Thirteen Drake students recently spent more than two weeks in South Africa visiting numerous historical sites and studying the country's vibrant and complicated past.
Before and during the trip, the students were exposed to South African films, oral narratives, poetry, non-fiction and fiction writing in order to think critically about issues related to apartheid, race, gender, class, sexuality and ethnicity in South Africa. View
photos of the trip online.
Assistant Professors of English Melisa Klimaszewski and Jennifer Perrine led the seminar and accompanied the students on the trip, Drake's first to South Africa.
"South Africa was incredible," said Chelsea Rink, a sophomore English and secondary education major from Davenport, Iowa. "With this seminar, my eyes opened to new places, new concepts and new kinds of people."

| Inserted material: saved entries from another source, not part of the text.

We ran PBE+D3 on monoclinic ordered In0.5Ga0.5Te (space group Pm) (remark: doubtful: the gap is so narrow that the bands may be crossed or inverted) and found that its calculated smallest valence-to-conduction band gap at the same k-point is 0.175 eV.
When trigonal trimagnesium diarsenide (biaxial ε∥ = -1%, (10-10) plane) is calculated with PBE+D3(BJ) (remark: doubtful: the k-points may have missed a band edge, or a crossing of bands), the me* is 0.08 m₀.
We ran HSE06@PBE on monoclinic ordered Ge1.5Si1.5N4 (space group C2) ((001) biaxial strain, ε∥ = +3%, ε⊥ = 0) and found that its calculated smallest valence-to-conduction band gap at the same k-point is 3.866 eV.
We ran PET-OMat-S (machine-learned potential) on monoclinic Cd3HgZn2S6 (space group Cm) (uniaxial strain ε = +2.4% along [100]) and found that its mean atomic volume is 24.4 Å3/atom.
When trigonal In2NP (space group P-3m1) is calculated with LDA (remark: doubtful), the average band velocity magnitude at EF is 6.480 10⁵ m/s.
When tetragonal ordered MgS0.2Te0.8 (space group I4/mmm) is calculated with PBE, the ρ_calc is 4.395 g cm⁻³, the ⟨dNN⟩ is 2.785 Å, the lattice parameter along the a axis is 4.143 Å, the length of lattice vector c is 29.23 Å and the mean bond length between the Mg site and its 6 nearest neighbours is 2.933 Å.
We ran WC on rhombohedral CoNiO4 (space group R-3m) and found that its density of states N(E) averaged over approximately EF ± 0.2 eV is 0.400 states/eV per atom, its spin polarisation of the electronic states near the Fermi level is -66.88 % and its max. atomic spin moment ms is 0.741 μB.
We ran optB88-vdW on BaO (space group P4/nmm) and found that its calculated smallest valence-to-conduction band gap at the same k-point is 3.477 eV. As measured, BaO (NaCl type, Fm-3m) has a smallest direct gap of 3.98 eV (single crystal, 2 K, direct gap at X point).
We ran PBEsol on monoclinic ordered Mg0.75Zn0.25O (space group C2/m) and found that its mean atomic volume is 9.4 Å3/atom.
We ran r²SCAN+D3(BJ) on trigonal ordered Hf0.5Zr0.25Ti0.25Se2 (space group P-3m1) (biaxial ε∥ = -2.4%, (0001) plane) and found that its E(ε) − E(0) is 13.88 meV per atom and its mean in-plane stress (negative in compression) is -3.772 GPa.
We ran PBE on Fe3NiAs2 (space group Pmc21) and found that its net magnetization is 0.68 Bohr magnetons per atom.
We ran revPBE on cubic perovskite silver tantalate (biaxial ε∥ = -3%, (001) plane) and found that its me* is 0.34 m₀.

The trip's main goal was to help students understand the turbulent history of the country and race relations before, during and after apartheid. They visited several historical sites, including:
- Constitution Hill in Johannesburg
- The Apartheid Museum in Johannesburg
- The Cradle of Humankind in Gauteng
- Pilanesberg National Park Game Reserve
"By traveling abroad to visit South Africa and learning about its history in the country itself, students see and hear the history from the voices of South Africans themselves," Klimaszewski said. "In turn, we became more aware of the responsibilities attached to our own privileges in the United States."
Ben Hoffman, a junior writing and secondary education major from West Des Moines, Iowa, agreed with Klimaszewski.
"The experience was unique because South Africa is so different from anywhere else," said Hoffman. "The trip made me a global citizen because it helped me recognize aspects of my American-ness that I had never realized before."
After returning to Des Moines, the students and professors met at Drake for post-travel discussions and writing workshops.
"Co-leading a class that, in many ways, lasted 24 hours a day for 18 days made me more reflective about my teaching and increased my appreciation for how much students contribute to my learning process," Perrine said. "This was a valuable experience for everyone involved."